GIL is killing I/O-bound thread

I've got a website written mostly in Python. The Python process that handles Python-bound requests has a dispatch thread which fetches requests from the web server and simply dispatches them to a thread-pool for handling. The work done in the dispatch thread, thus, is pretty simple; it just reads requests over a Unix socket and does a bit of synchronization on the thread pool. Under normal circumstances, it is capable of dispatching over 2,000 requests per second.

Something weird happens sometimes, however. One part of the website does some image processing on uploaded files, and since the image processing algorithm is written entirely in Python, it takes a bit of time, spinning on the CPU. On larger images, it can take 5 seconds or more. That's fine in itself, though; the weird thing is that while it does its processing, throughput on the dispatch thread drops tremendously. While the image processor is running, dispatch throughput drops to some 20-30 requests per second -- almost two orders of magnitude!

This causes some minor trouble for me, since during busy hours, the Python handler receives some 50-100 requests per second, and therefore is unable to keep up. For image processing requests that take some 3 seconds or more, the buffers start filling up and the web server is consequently forced to start dropping requests bound for Python.

I wrote a visualization tool to help debug the problem, and this image (cropped above) demonstrates what is happening. The dispatch of each request is plotted as a line along the X axis, each subsequent request being plotted on subsequent Y coordinates. Each vertical grid-line illustrates a second, and the red grid-line is where my HTTP server logs that it is starting to drop requests. It can clearly be seen that the dispatch rate slows down a lot about 2.5 second prior to that, and comparing with the access logs, that is where the image processor kicked off.

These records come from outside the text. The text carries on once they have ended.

Computed values

Crystal & Symmetry & Case & Theory & r2SCAN electron-phonon coupling constant λ including any spin-orbit correction \\
\hline
In4NiSr & Cmcm & - & linear response in r²SCAN & 0.35 \\
Dy3CS2 & C2/m & spin-orbit: if heavy & linear response in r²SCAN & 0.34 \\
In3Mg2Y & Pmmm & spin-orbit: if heavy & linear response in r²SCAN & 0.56 \\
Calculated properties

* CeCoSb₂ (space group #129): PBEsol enthalpy of formation -0.6 eV per atom
* N₃Nb₂Ta₃V (space group #8): MACE-MPA-0 (machine-learned potential) enthalpy of formation -0.9 eV per atom
* OsTe₄W₂ (space group #2): r2SCAN+rVV10 (remark: doubtful: it includes the strain energy of another functional's geometry) enthalpy of formation -0.1 eV per atom
* Ta3Ge2 (space group P4/mbm): HSE06 (remark: doubtful: it includes the strain energy of another functional's geometry) enthalpy of formation -0.4 eV per atom
* IrTi₂V₂ (space group #139): PET-OMAD-S (machine-learned potential) enthalpy of formation -0.4 eV per atom
* MgLa2Al (space group P4/mmm): r2SCAN+D3(BJ)-ATM enthalpy of formation -0.3 eV per atom
* In₂Po₅ (space group #12): PET-MAD-S 1.6+D3(BJ) (machine-learned potential) enthalpy of formation -0.2 eV per atom
* HfTiZr8In2 (space group C2/m): WC (remark: doubtful: it includes the strain energy of another functional's geometry) enthalpy of formation -0.1 eV per atom
* RuH (space group Fm-3m): vdW-DF3-opt2 (remark: doubtful: it includes the strain energy of another functional's geometry) enthalpy of formation 0.1 eV per atom
* Ag₃Cd₂Pd₄ (space group #71): MS-PBEl (remark: doubtful: it includes the strain energy of another functional's geometry) enthalpy of formation -0.2 eV per atom
* Li6TaBiO8 (space group Fmm2): LDA (remark: doubtful: it includes the strain energy of another functional's geometry) enthalpy of formation -2.3 eV per atom
* Au₃Cu₂Pd₃ (space group #38): LDA (remark: doubtful: it includes the strain energy of another functional's geometry) enthalpy of formation -0.1 eV per atom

Simulation summary

C18H8N4O2 in C2/m, no. 12 by rVV10 (remark: doubtful) → mean electron mass 1.32 m_e
K3Ba6Bi2SbO3 in C2/m by HSE → mean electron mass 0.16 m_e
Formula  Space group  Case  Functional  Remark  Formation energy with Fermi level in mid gap [eV]
AlCuSe4Zn2  I-42m  Pm incorporated on the Cu sublattice (Pm(Cu)), in the growth environment that most promotes this defect  r2SCAN with HSE06 band edges  -  3.05
K4O4Sn  P-1  interstitial O (O(i)), in the growth environment that most promotes this defect  r2SCAN with HSE06 band edges  -  1.48
O2Si  C2221  Cu in an interstitial position (Cu(i)), in the growth environment that most promotes this defect  r2SCAN with HSE06 band edges  -  2.16
Ba2AgSi3  Fddd  Si vacancy, site 32h at 0.11 0.3 0.88, in the growth that favours it most  r2SCAN with HSE06 band edges  further charges may be stable  1.49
Computed values

missing O atom with 2 F atoms added, near the boundary of amorphous SiO₂ on amorphous InGaZnO₄, at a depth of 1.2 Å in amorphous InGaZnO₄ from interface 2 by r²SCAN (remark: one site in one model; includes a wider rearrangement of the stack; a lower structure may be missing; not checked against measurements) => E_bind(2 F) referenced to free atoms, positive for binding, at EF = EV of a-InGaZnO₄ 6.87 eV, Eb relative to 2 free F atoms (positive if bound), EF at midgap of a-InGaZnO₄ 8.38 eV
missing O atom with 2 F atoms added, near the boundary of amorphous Al₂O₃ on amorphous InGaZnO₄, at a depth of 0.6 Å in amorphous Al₂O₃ from interface 1 by HISS (remark: one site in one model; includes a wider rearrangement of the stack; not checked against measurements) => −ΔE for the capture of 2 free F atoms, with q = 0 before and after capture 12.53 eV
Simulation summary

PBEsol predicts that GdZn2 (space group Fd-3m, cubic) has a formation energy from the elements of -0.4 eV per atom.

LDA gives In2AlN3 (space group Cmc21, orthorhombic) (remark: doubtful: it includes the strain energy of another functional's geometry) a formation energy from the elements of -0.7 eV per atom.

MACE-MPA-0+D3(BJ) (machine-learned potential) predicts that K3AsP2 (space group C2/c) has a formation energy from the elements of -0.3 eV per atom.

HSE06 gives AgMnBi (space group P4/nmm) (remark: doubtful: it includes the strain energy of another functional's geometry) a formation energy from the elements of 0.2 eV per atom.

PBEsol gives TiSnBa2O6 (space group P4/mmm, tetragonal) (P4/mmm before relaxation) a formation energy from the elements of -2.8 eV per atom.

r2SCAN+rVV10 predicts that Al4Ni7Y (space group Pm, monoclinic) has a formation energy from the elements of -0.4 eV per atom.

SevenNet-l3i5 (machine-learned potential) predicts that Al3Sc9SO2 (space group P-3m1, trigonal) has a formation energy from the elements of -1.3 eV per atom.

optB86b-vdW predicts that CrZrHf2N4 (space group Pmmm, orthorhombic) (remark: doubtful: it includes the strain energy of another functional's geometry) has a formation energy from the elements of -1.6 eV per atom.

LDA predicts that Si3O4 (space group Pbam, orthorhombic) (remark: doubtful: it includes the strain energy of another functional's geometry) has a formation energy from the elements of -2.3 eV per atom.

My hypothesis is that this is because the CPU-bound image processor thread is hogging the GIL, and that the dispatcher has to wait for some particular "processing window" to complete until the CPU-bound thread voluntarily releases the GIL for other threads to run. Whereas the dispatcher thread, on its hand, releases the GIL each time it goes into a blocking syscall and then has to wait for another entire processing window to complete before it is allowed to process the next request.

If this hypothesis is correct, then I realize that I could fix this problem by forking off a separate process to do the image processing work. That would complicate the code and make it uglier, however, so I'd like to avoid that if possible.

Thus: Is there any way to avoid this apparent GIL problem? Can I make it so that the dispatcher thread doesn't relinquish the GIL so easily, allowing it to work off some backlog in between processing windows? Can the GIL CPU window be "tweaked", or can I perhaps assign some lower "GIL priority" to the CPU-bound thread or something like that? Is there some other way around it? Or have I perhaps misunderstood the problem entirely?

Sorry for being long-winded, but I couldn't really figure a more concise way to describe the situation.

Solution

I did manage to figure out why this happened. As it turns out, it was not so much blocking syscalls that were a problem in themselves, but that part of the implementation of the thread pool made the dispatch thread wait until a worker thread could acknowledge that it had taken the request (for accounting reasons, basically) by way of signalling a condition variable that the dispatch thread waited on.

I tried reimplementing the thread-pool such that the dispatch thread could simply post the request without having to work in lock-step with a worker thread, and that seems to have made the problem go away entirely. Visualizing the request dispatching over a period of image processing now shows no slow-down whatsoever. Presumably, then, the switching of the GIL between two threads created a larger window for the third, CPU-bound thread to snatch it for a longer period.

The lesson to be learned, then, I guess, is that current CPython (I'm using 3.4.2 on the server running this) seems to be fine with mixing I/O-bound and CPU-bound threads, but that two or more threads working in lock-step with each other may be starved by a CPU-bound thread.